Remington appealed the Connecticut Supreme Court’s decision in March to let the lawsuit proceed, but the US Supreme Court declined to hear the motion. The federal justices didn’t offer any explanation for their decision, Bill Chappell reported for NPR.

The families argue that Remington violated Connecticut law when it “knowingly marketed and promoted the Bushmaster XM15-E2S rifle for use in assaults against human beings.” They argue that the AR-15–style rifle, which a shooter used to kill 26 people at Sandy Hook Elementary School in December 2012, was marketed to emphasize its capabilities in war and even to promote its use by a lone gunman. As one ad put it: “Forces of opposition, bow down. You are single-handedly outnumbered.”

The 2005 Protection of Lawful Commerce in Arms Act (PLCAA) gives gun makers and dealers sweeping legal protections from lawsuits. The law was supported by the National Rifle Association and other gun rights advocates to prevent lawsuits that, they feared, could help cripple the firearms industry.

Prior to this legislation, lawsuits against the gun industry had generally failed — but the industry was worried one would eventually break through, and expose industry secrets that could make manufacturers and sellers look bad, including connections to illegal trafficking. Since the law passed, it has been repeatedly cited by courts to dismiss litigation against the gun industry.

But the families behind the lawsuit pointed to exceptions to legal protections in the PLCAA, including for gun makers and dealers that violate state marketing laws. The families argued their lawsuit fell within the exceptions, so they could sue Remington for what they described as irresponsible marketing.

A lower court in Connecticut wasn’t persuaded, originally dismissing the lawsuit.
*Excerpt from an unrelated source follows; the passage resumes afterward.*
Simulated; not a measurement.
{"material": "GaN, as a (0001) film at +3% biaxial strain", "series": ["Wurtzites, in a cell of 48 formula units, as a film at +3% strain: the host changes", "GaN, in a cell of 48 formula units, as a film: the strain changes"], "method": "Plane-wave PAW DFT in our DFT code, with static nuclei, in a neutral periodic cell of 48 formula units, Ga48N48. Structures were searched with the learned potential PET-MAD, which also proposed the steps, and relaxed on r²SCAN+rVV10's forces at the k-point (¼, ¼, ¼). Values in r²SCAN, PBEsol and LDA are each relaxed again in that functional, on its own lattice, and HSE06's are single points on the r²SCAN+rVV10 structures. Energies, gaps and charges are taken on four k-points that include Γ, after a search for lower electronic states, which also tries spin in the main method, and in the others if the gap is narrow. A gap is between the last filled and the first empty level there, a defect's included. The smooth cutoff is centred at 570 eV, or 510 eV in HSE06. The film is a bulk cell with no surfaces, whose plane is held at this strain from the same composition's stress-free wurtzite phase (positive is tensile). Its height is free. The RPA (with screening to 400 eV) and G₀W₀ are single points on r²SCAN's orbitals, with the r²SCAN+rVV10 structures folded back to their small cells (8×8×5 k-points for 4 atoms). Coordinations are Hoppe's effective ones, with their weighted bond lengths. The layered structure is the wurtzite's own cell, relaxed with each column's mean buckling held at zero, so it needn't be a minimum. Two cells' levels are lined up by the mean electrostatic potential at their N atoms. There is no vibrational, surface or interface energy.", "known_errors": ["The checks against measurements give mean differences, for r²SCAN+rVV10 unless another method is named. Our marks were set beforehand. A value's is in brackets, and changes between compositions or stresses have to be within 50% of their size, with 80% going the right way.", "The lattice constant a, against AlScN and GaScN films: 0.8% off on 13 values (mark 1%); the changes are 31% off; 9 of 9 go the right way. This met our marks.", "The ratio c/a, against AlScN, AlBN, GaScN and ZnMgO films: 0.9% off on 20 values (mark 1.5%); the changes are 33% off; 12 of 12 go the right way. This met our marks.", "The HSE06 gap, against AlScN, AlBN, AlYN and ZnMgO films: 12% off on 13 values (mark 10%); the changes are 39% off; 7 of 8 go the right way. This missed our marks.", "The dopant's share past which rock salt is lower than wurtzite, against where it first appears in films: 33% off on 4 values (mark 25%). This missed our marks. It's 49% against 35 to 40% in AlScN, 37% against 58% in ZnMgO, and 19% against 30% in AlCrN.", "Other dopants weren't checked, nor the effects of vacancies or strain.", "VASP's r²SCAN+rVV10 differs by 1% on 7 energies (of 339 meV per formula unit on average).", "In undoped crystals, on 33 energies (of 350 meV per formula unit on average), the differences from the RPA are 3% for r²SCAN+rVV10, 5% for r²SCAN, 9% for PBEsol, 6% for LDA and 4% for HSE06.", "A doped cell's stress-free phases are searched twice, the second time harder. In 48 random cases, whole runs with one of those searches each ended over 2 meV per formula unit apart in 9 of 158 phases, and their energies between phases differed by 0.4% on average, and 62 meV per formula unit at most. So a lower form may remain.", "Another quasi-random arrangement of the dopants changed 36 energies between phases by 5% on average, and 27 meV per formula unit at most."], "energy_over_the_wurtzite_phase_meV_per_formula_unit": {"layered hexagonal (held flat)": {"r²SCAN+rVV10": 440.9, "r²SCAN": 444.0, "PBEsol": 421.0, "LDA": 438.9, "HSE06": 448.9, "RPA@r²SCAN": 447.3, "methods_agree_on_the_sign": "yes"}}, "lowest_of_these": {"r²SCAN+rVV10": "wurtzite", "r²SCAN": "wurtzite", "PBEsol": "wurtzite", "LDA": "wurtzite", "HSE06": "wurtzite", "RPA@r²SCAN": "wurtzite"}, "changes": {"from": "GaN, as a (0001) film at 0% biaxial strain", "the layered hexagonal (held flat) phase's energy over the wurtzite phase's, in meV per formula unit": {"r²SCAN+rVV10": -145.4, "r²SCAN": -133.3, "PBEsol": -138.0, "LDA": -148.5, "HSE06": -135.2, "RPA@r²SCAN": -150.4, "methods_agree_on_the_sign": "yes"}, "the wurtzite phase's gap, in eV": {"r²SCAN+rVV10": -0.39, "r²SCAN": -0.39, "PBEsol": -0.37, "LDA": -0.37, "HSE06": -0.41, "G₀W₀@r²SCAN": -0.48, "methods_agree_on_the_sign": "yes"}, "the wurtzite phase's last filled and first empty levels, in eV": {"HSE06": [0.12, -0.29]}}, "phases": {"wurtzite": {"search": "PET-MAD relaxed 1 start, of which 1 kept this phase, and r²SCAN+rVV10 refined 1.", "r²SCAN+rVV10": {"a_A": 3.272, "c_A": 5.1, "c_over_a": 1.559, "mean_u": 0.3837, "least_and_most_buckling_of_a_column_A": [0.59, 0.59], "volume_per_cation_site_A3": 23.64, "by_element": {"Ga": {"coordination": 4.0, "bond_A": 1.974, "bader_charge_e": 1.66}, "N": {"coordination": 4.0, "bond_A": 1.974, "bader_charge_e": -1.66}}, "mean_stress_in_the_plane_GPa": 12.1}, "r²SCAN": {"a_A": 3.279, "c_A": 5.11}, "PBEsol": {"a_A": 3.278, "c_A": 5.111}, "LDA": {"a_A": 3.247, "c_A": 5.066}, "gap_eV": {"r²SCAN+rVV10": 1.98, "r²SCAN": 1.97, "PBEsol": 1.52, "LDA": 1.76, "HSE06": 2.85, "G₀W₀@r²SCAN": 3.12}}, "layered hexagonal (held flat)": {"r²SCAN+rVV10": {"a_A": 3.272, "c_A": 4.775, "c_over_a": 1.459, "mean_u": 0.5, "least_and_most_buckling_of_a_column_A": [0.0, 0.0], "volume_per_cation_site_A3": 22.14, "by_element": {"Ga": {"coordination": 3.3, "bond_A": 1.907, "bader_charge_e": 1.71}, "N": {"coordination": 3.3, "bond_A": 1.907, "bader_charge_e": -1.71}}, "mean_stress_in_the_plane_GPa": -3.8}, "r²SCAN": {"a_A": 3.279, "c_A": 4.811}, "PBEsol": {"a_A": 3.278, "c_A": 4.796}, "LDA": {"a_A": 3.247, "c_A": 4.749}, "gap_eV": {"r²SCAN+rVV10": 1.99, "r²SCAN": 1.94, "PBEsol": 1.49, "LDA": 1.78, "HSE06": 2.84}, "last_filled_and_first_empty_levels'_shifts_from_the_wurtzite_phase_eV": {"HSE06": [0.35, 0.34]}}}, "r²SCAN+rVV10_structure_of_the_wurtzite_phase": {"cell_A": [[9.816, 0.0, 0.0], [0.0, 11.335, 0.0], [0.0, 0.0, 10.199]], "fractional_positions": {"Ga": "0.0000 0.0000 0.0000; 0.1667 0.2500 0.0000; 0.0000 0.1667 0.2500; 0.1666 0.4167 0.2500; 0.0000 0.0000 0.5000; 0.1667 0.2500 0.5000; 0.0000 0.1667 0.7500; 0.1666 0.4167 0.7500; 0.0000 0.5000 0.0000; 0.1667 0.7500 0.0000; 0.0000 0.6667 0.2500; 0.1666 0.9167 0.2500; 0.0000 0.5000 0.5000; 0.1667 0.7500 0.5000; 0.0000 0.6667 0.7500; 0.1666 0.9167 0.7500; 0.3334 0.0000 0.0000; 0.5000 0.2500 0.0000; 0.3333 0.1667 0.2500; 0.5000 0.4167 0.2500; 0.3334 0.0000 0.5000; 0.5000 0.2500 0.5000; 0.3333 0.1667 0.7500; 0.5000 0.4167 0.7500; 0.3334 0.5000 0.0000; 0.5000 0.7500 0.0000; 0.3333 0.6667 0.2500; 0.5000 0.9167 0.2500; 0.3334 0.5000 0.5000; 0.5000 0.7500 0.5000; 0.3333 0.6667 0.7500; 0.5000 0.9167 0.7500; 0.6667 0.0000 0.0000; 0.8334 0.2500 0.0000; 0.6666 0.1667 0.2500; 0.8333 0.4167 0.2500; 0.6667 0.0000 0.5000; 0.8334 0.2500 0.5000; 0.6666 0.1667 0.7500; 0.8333 0.4167 0.7500; 0.6667 0.5000 0.0000; 0.8334 0.7500 0.0000; 0.6666 0.6667 0.2500; 0.8333 0.9167 0.2500; 0.6667 0.5000 0.5000; 0.8334 0.7500 0.5000; 0.6666 0.6667 0.7500; 0.8333 0.9167 0.7500", "N": "0.0000 0.0000 0.1919; 0.1667 0.2500 0.1919; 0.0000 0.1666 0.4419; 0.1666 0.4167 0.4419; 0.0000 0.0000 0.6919; 0.1667 0.2500 0.6919; 0.0000 0.1666 0.9419; 0.1666 0.4167 0.9419; 0.0000 0.5000 0.1919; 0.1667 0.7500 0.1919; 0.0000 0.6666 0.4418; 0.1666 0.9166 0.4419; 0.0000 0.5000 0.6919; 0.1667 0.7500 0.6919; 0.9999 0.6666 0.9419; 0.1666 0.9167 0.9419; 0.3334 0.0000 0.1919; 0.5000 0.2500 0.1919; 0.3333 0.1667 0.4419; 0.4999 0.4167 0.4419; 0.3333 0.0000 0.6918; 0.5000 0.2500 0.6919; 0.3333 0.1667 0.9419; 0.5000 0.4167 0.9418; 0.3333 0.5000 0.1919; 0.5000 0.7500 0.1919; 0.3333 0.6667 0.4419; 0.5000 0.9167 0.4419; 0.3333 0.5000 0.6919; 0.5000 0.7500 0.6919; 0.3333 0.6667 0.9419; 0.5000 0.9167 0.9418; 0.6667 0.0000 0.1919; 0.8333 0.2500 0.1919; 0.6666 0.1667 0.4419; 0.8333 0.4166 0.4419; 0.6667 0.0000 0.6919; 0.8334 0.2500 0.6919; 0.6666 0.1666 0.9419; 0.8333 0.4166 0.9419; 0.6667 0.5000 0.1919; 0.8333 0.7500 0.1919; 0.6666 0.6666 0.4419; 0.8333 0.9166 0.4419; 0.6667 0.5000 0.6919; 0.8333 0.7500 0.6919; 0.6666 0.6666 0.9419; 0.8333 0.9166 0.9419"}}, "run_times": ["one phase's search with PET-MAD, and its r²SCAN+rVV10 relaxations in our DFT code (96 atoms): 48 s on 4 vCPUs (AMD EPYC).", "one phase's r²SCAN+rVV10 relaxations in our DFT code as a clamped film, with starts and steps from PET-MAD (96 atoms): 53 s on 4 vCPUs (AMD EPYC).", "one route's r²SCAN+rVV10 relaxations and elastic bands in our DFT code, with starts and steps from PET-MAD (96 atoms): 751 s on 4 vCPUs (AMD EPYC).", "r²SCAN+rVV10 single points in our DFT code, with a search for lower electronic states and Bader charges (96 atoms): 199 s on 16 vCPUs (AMD EPYC).", "the phases, bands and saddle relaxed again in r²SCAN, in our DFT code, with steps from PET-MAD (96 atoms): 792 s on 8 vCPUs (AMD EPYC).", "r²SCAN single points in our DFT code, with a search for lower electronic states (96 atoms): 55 s on 16 vCPUs (AMD EPYC).", "the phases, bands and saddle relaxed again in PBEsol, in our DFT code, with steps from PET-MAD (96 atoms): 483 s on 8 vCPUs (AMD EPYC).", "PBEsol single points in our DFT code, with a search for lower electronic states (96 atoms): 47 s on 16 vCPUs (AMD EPYC).", "the phases, bands and saddle relaxed again in LDA, in our DFT code, with steps from PET-MAD (96 atoms): 341 s on 8 vCPUs (AMD EPYC).", "LDA single points in our DFT code, with a search for lower electronic states (96 atoms): 42 s on 16 vCPUs (AMD EPYC).", "HSE06 single points in our DFT code, with a search for lower electronic states (96 atoms): 30 s on one H100.", "single point with r²SCAN, then the RPA, in our DFT code, 3 runs (4 atoms): 11 to 18 s each on one H200.", "single point with r²SCAN, then GW, in our DFT code (4 atoms): 14 s on one H200."]}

But the state Supreme Court ruled the exceptions in the PLCAA were enough to let the lawsuit continue.

Remington argued the Connecticut Supreme Court interpreted the exceptions too broadly, and appealed its case to the US Supreme Court. Now that the appeal has failed, the lawsuit will proceed in the lower courts.

The suit is meant to hold the gun industry accountable, and send a message that may encourage a few more checks, on the manufacturers’ or sellers’ part, to marketing and selling firearms.

More broadly, gun control advocates have pushed to ban assault weapons. The research suggests such a ban would not have a significant impact on overall gun violence, because most US gun violence is carried out with handguns, but experts say that such a ban may reduce the overall deadliness of mass shootings, like the one in Sandy Hook.

With Congress unlikely to pass an assault weapons ban anytime soon, some victims of mass shootings are turning to litigation against the companies who made the weapons.